From the entries below, transcribe exactly the lines between the line holding "meta-GGA, -, 0.2" and the line holding "potential), -, -0.2", inclusive; skip all other lines.
*** Begin section ***
crystal	symmetry	case	measured	method	remark	result
Cr3VB2	Fmm2	ε = +1.6% along [001], all other strain components zero	-	PET-OMat-S (machine-learned potential)	without LO-TO splitting	highest zone-center phonon 633 cm⁻¹
WMgF6	Fm-3m	-	-	r2SCAN	-	lowest optical phonon at the zone centre (negative if imaginary) -29.11 cm⁻¹
Mn2CoSn3	Cmmm	-	-	WC	-	calculated band gap 0.00 eV
CdSiAs2	P-4m2	-	CdSiAs2 (chalcopyrite, I-42d): density = 5.12 g/cm³ (298 K, X-ray)	r2SCAN	-	density 5.006 g/cm³; mean distance to the nearest neighbour 2.457 Å; lattice constant a 3.957 Å; lattice constant c 6.150 Å; mean distance from the Si site to its 4 nearest neighbours 2.405 Å
Zn2BeS2Te	Imm2	-	-	PET-MAD-S 1.6 (machine-learned potential)	-	formation energy -0.83 eV per atom
Zr3Ti3MnCo2Pd3	Cmm2	-	-	r2SCAN	-	mean distance from Mn to its 4 nearest neighbours 2.515 Å
Mg2BaO3	Immm	-	-	r2SCAN	-	density 4.915 g/cm³; mean distance to the nearest neighbour 2.149 Å; lattice constant a 3.595 Å; lattice constant b 4.164 Å; lattice constant c 10.56 Å; mean distance from the Ba site to its 8 nearest neighbours 2.831 Å
VZrHf2N4	Pmm2	fixed Hf2ZrTaN4 cell	-	PBEsol	-	electron-phonon coupling constant λ 0.700; electrons' mean free path at 300 K 2.634 nm
Be2SeTe	I-42d	+1.5% biaxial strain in the (100) plane	-	r2SCAN	-	lattice constant c 10.97 Å; density 4.625 g/cm³; mean distance to the nearest neighbour 2.316 Å; shortest distance from Te to its first shell of neighbours 2.444 Å; longest distance from Te to its first shell of neighbours 2.449 Å; strain normal to the (100) plane -1.167 %
Cr3N2	R-3m	-	-	r2SCAN	-	density 6.219 g/cm³; mean distance to the nearest neighbour 2.010 Å; lattice constant a 2.859 Å; lattice constant c 20.82 Å; mean distance from the Cr site to its first shell of neighbours 2.033 Å
Sc6Al2CN	Fm-3m	-	-	HSE06	-	density of states within about 0.2 eV of the Fermi level 0.260 states/eV per atom
IrSc4Mg3	P4/mmm	-	-	SevenNet-l3i5 (machine-learned potential)	-	formation energy -0.33 eV per atom
Hf2MgC	R3m	-	-	PBEsol	-	formation energy -0.50 eV per atom
C6N6O3	P63/m	under 1 GPa	-	r2SCAN+D3(BJ)	-	volume 12.1 Å³ per atom
Mg2AuGaSe4	I-42m	at 2 GPa	-	r2SCAN+D3(BJ)	-	volume 24.1 Å³ per atom
CsLuSSe	R3m	-	-	MS-B86bl	-	electron effective mass 0.49 electron masses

Simulation summary

O vacancy with added N near the interface of monoclinic HfO2(001) on amorphous SiO2, located in the monoclinic-phase HfO₂, 0.2 Å off interface #1
functional: TASK
remark: one site in one model; shallow levels aren't counted; includes a wider rearrangement of the stack
stable charge with the Fermi level at the VBM of monoclinic HfO2: 3 e
stable charge with the Fermi level at the CBM of monoclinic HfO2: -1 e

DFT results

We ran r²SCAN + spin-orbit coupling on conduction electrons in orthorhombic SrSc2O4 (strontium scandate) (Cmcm) and found that its maximum S²σ/τ at room temperature is 4.2 ×10¹⁰ W/(m K² s), its maximum S²σ/τ at 600 K is 11 ×10¹⁰ W/(m K² s) and its maximum S²σ/τ at 900 K is 21 ×10¹⁰ W/(m K² s).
Computed values

1. YRhTiO5 (Cmc2_1): r2SCAN meta-GGA heat of formation -2.64 eV/atom
2. lithium nitridoferrate(III) (P-4m2): r2SCAN meta-GGA heat of formation -0.51 eV/atom
3. TaW2N5 (P21/c): r2SCAN meta-GGA heat of formation -0.71 eV/atom
4. MnCrO3 (P-1): r2SCAN+U heat of formation -2.17 eV/atom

Simulation summary

r2SCAN gives ScF3 (10-10) (P6/mmm, No. 191) (terminated by half a layer of ScF, with 2 F beneath, from the bulk band edges) an electron affinity of 3.84 eV.
r2SCAN predicts that AgSbSO2F6 (010) (P21/c, No. 14) (terminated by O (out of SO), with F, F, O, S (out of SO) and 2 F beneath) has a shift of the outer O atoms toward the vacuum, relative to the slab midplane of 0.32 angstrom.
HSE06 predicts that a H interstitial in Ba2Bi2O5 (P21/c, No. 14) has a (+1/-1) CTL above the VBM of 2.62 eV and a (+1/-1) CTL below the CBM of 0.38 eV.
r2SCAN+rVV10 gives MgCdTe2 (001) (P-4m2, No. 115) (terminated by half a layer of Cd, with Te beneath) a surface energy per unit area of 0.46 J m⁻².
HSE06 gives Ba(O2)2 (010) (P21/c, No. 14) (O-terminated, with O and Ba beneath, from the bulk band edges) an ionization potential (IP) of 6.33 eV.
r2SCAN predicts that Sr2CeO4 (010) (Pbam, No. 55) (O-terminated, with Sr beneath) has a tensile surface stress τ averaged over in-plane directions of -0.8 N/m.
r2SCAN with HSE06 band edges predicts that an O atom occupying a P lattice site in Be2Si2As3P (C2, No. 5) has a ZPL energy for electron capture by the +1 charge state of 1.04 eV, a Franck–Condon relaxation energy on electron trapping by the +1 charge state of 0.31 eV, an average vibrational quantum for electron capture by a centre of charge +1 of 34 meV, a lower-bound Huang-Rhys factor for capture of an electron by the defect with charge +1 of 9.2, a configuration-coordinate crossing-point barrier for electron capture by the +1 charge state of 0.44 eV and a PL band maximum ħω_max for radiative capture of a CBM electron in charge state +1 of 0.73 eV.
Measurements on MoN (phase not stated) find a work function of 5.33 eV (capacitor top electrode material). r2SCAN gives δ1-MoN (10-11) (Mo-terminated, with N beneath) a work function φ of 3.78 eV.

Simulation summary

[DFT (PBEsol)] wurtzite CdS, [11-20] axis strained uniaxially by +1% (remark: without LO-TO splitting): top optical phonon = 295 cm⁻¹ [experimental value: CdS (F-43m): highest zone-centre phonon 246 cm⁻¹ (film, 4.1 nm, 100 K, in situ resonant Raman)]
[PBE0@PBE] rhombohedral AlInO₃ in R3c, (0001) biaxial strain, ε∥ = +4.5%, ε⊥ = 0: theoretical band gap = 3.87 eV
amorphous InGaZnO4 cooled from the melt at 270 K/ps, Ga atom (neighbours O at 1.86, 1.90 and 1.91 Å; H at 1.67 and 2.05 Å; nearest metal Zn at 3.17 Å; 1.67 Å from the defect) at an O vacancy holding two H (charge 0; as two H on metals; the missing O was bonded to 1 In, 1 Ga and 2 Zn; nearest metals Ga at 1.8 Å, Zn at 2.0 Å, In at 2.2 Å, Zn at 2.3 Å and In at 3.6 Å) / HSE06 ΔSCF on r²SCAN geometries (remark: not checked against measurements; a learned potential made the glass) / core-electron binding energy shift ΔCEBE of Ga 2p from the Ga mean in the defect-free film: 0.39 eV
First-principles data

compound, symmetry, system, functional, remark, formation enthalpy [eV per atom]
Pb₂ZnSnSe₂S₂, "Pm, no. 6", -, r2SCAN meta-GGA, doubtful: it includes the strain energy of another functional's geometry, -0.5
LuNbCo₄, "F-43m, no. 216", -, HSE06 hybrid DFT, doubtful: it includes the strain energy of another functional's geometry, 0.4
Mg₂MnWO₆, "P2₁/c, no. 14", -, GGA-PBEsol, -, -2.3
TiPd₆Bi, "P4/mmm, no. 123", -, HSE06 hybrid DFT, doubtful: it includes the strain energy of another functional's geometry, -0.6
Sr₂Au₃ZnGa₄, "P-4m2, no. 115", -, GGA-PBEsol, -, -0.6
Sr2NiO4, I4/mmm, spins ferromagnetic, GGA-PBEsol, -, -2.0
CsKOsO4, I-4, -, GGA-PBEsol, -, -1.4
MgGaF₅, "C2/c, no. 15", -, DFT-LDA, doubtful: it includes the strain energy of another functional's geometry, -3.2
Co2PdSe4, P-1, P-1 order, GGA-PBEsol, -, -0.3
BeZn₂SeTe₂, "Imm2, no. 44", -, SevenNet-0+D3(BJ) (machine-learned potential), -, -0.4
TiNiAgAl, "F-43m, no. 216", -, GGA-PBEsol, -, -0.2
BaPdZn3, Pm-3m, -, HSE06 hybrid DFT, -, -0.4
Zr₂Si₃C₂Ge₃, "R3m, no. 160", -, r2SCAN meta-GGA, -, 0.2
Ti₄Ge₂SnPb, "P2/m, no. 10", -, r2SCAN meta-GGA, -, -0.3
Na₂US₃, "C2/m, no. 12", -, r2SCAN meta-GGA, -, -1.7
Sc₃Hf₂N₄, "R-3m, no. 166", -, AM05, doubtful: it includes the strain energy of another functional's geometry, -2.0
AuCu₅P, "P4/mmm, no. 123", -, GGA-PBEsol, -, 0.0
MgNi₂B₂, "I4/mmm, no. 139", -, MACE-MPA-0 (machine-learned potential), -, -0.3
FrK₂AgAu₂Bi₂, "C2/m, no. 12", -, PET-MAD-S 1.6+D3(BJ) (machine-learned potential), -, -0.4
Al₄AsSb₃, "I-42m, no. 121", -, HSE06 hybrid DFT, -, -0.4
Sr2CaZr3O9, Pm, -, DFT-LDA, doubtful: it includes the strain energy of another functional's geometry, -3.9
C₁₄H₄Se₁₂, "P-1, no. 2", -, r2SCAN+D3(BJ), -, 0.5
K4Sn4As2SbP, Cm, -, PET-OMat-S (machine-learned potential), -, -0.4
Ca₂SnO₄ (calcium orthostannate), "I4/mmm, no. 139", -, r2SCAN meta-GGA, -, -2.6
A15 niobium-germanium, "Pm-3n, no. 223", -, PET-OMat-S (machine-learned potential), -, -0.3
Mn₇In₂O₆, "C2/m, no. 12", -, optPBE-vdW, doubtful: it includes the strain energy of another functional's geometry, -1.1
Ca3PdGa3Sn2, P-62m, -, mBEEF, doubtful: it includes the strain energy of another functional's geometry, -0.6
Pt₆Cu₂Zn, "Fmmm, no. 69", -, PET-OMat-S (machine-learned potential), -, -0.2
AgMnS2, R3m, -, SCAN, doubtful: it includes the strain energy of another functional's geometry, -0.5
Sc₂S₂Te, "Immm, no. 71", -, r2SCAN meta-GGA, -, -2.0
Mo6SnPb, Pm-3, -, r2SCAN+rVV10, doubtful: it includes the strain energy of another functional's geometry, 0.2
Ni₂Ag₄Cu₃Sn₃, "P3m1, no. 156", -, DFT-LDA, doubtful: it includes the strain energy of another functional's geometry, 0.1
*** End section ***
▶ **Your response**:
Zr₂Si₃C₂Ge₃, "R3m, no. 160", -, r2SCAN meta-GGA, -, 0.2
Ti₄Ge₂SnPb, "P2/m, no. 10", -, r2SCAN meta-GGA, -, -0.3
Na₂US₃, "C2/m, no. 12", -, r2SCAN meta-GGA, -, -1.7
Sc₃Hf₂N₄, "R-3m, no. 166", -, AM05, doubtful: it includes the strain energy of another functional's geometry, -2.0
AuCu₅P, "P4/mmm, no. 123", -, GGA-PBEsol, -, 0.0
MgNi₂B₂, "I4/mmm, no. 139", -, MACE-MPA-0 (machine-learned potential), -, -0.3
FrK₂AgAu₂Bi₂, "C2/m, no. 12", -, PET-MAD-S 1.6+D3(BJ) (machine-learned potential), -, -0.4
Al₄AsSb₃, "I-42m, no. 121", -, HSE06 hybrid DFT, -, -0.4
Sr2CaZr3O9, Pm, -, DFT-LDA, doubtful: it includes the strain energy of another functional's geometry, -3.9
C₁₄H₄Se₁₂, "P-1, no. 2", -, r2SCAN+D3(BJ), -, 0.5
K4Sn4As2SbP, Cm, -, PET-OMat-S (machine-learned potential), -, -0.4
Ca₂SnO₄ (calcium orthostannate), "I4/mmm, no. 139", -, r2SCAN meta-GGA, -, -2.6
A15 niobium-germanium, "Pm-3n, no. 223", -, PET-OMat-S (machine-learned potential), -, -0.3
Mn₇In₂O₆, "C2/m, no. 12", -, optPBE-vdW, doubtful: it includes the strain energy of another functional's geometry, -1.1
Ca3PdGa3Sn2, P-62m, -, mBEEF, doubtful: it includes the strain energy of another functional's geometry, -0.6
Pt₆Cu₂Zn, "Fmmm, no. 69", -, PET-OMat-S (machine-learned potential), -, -0.2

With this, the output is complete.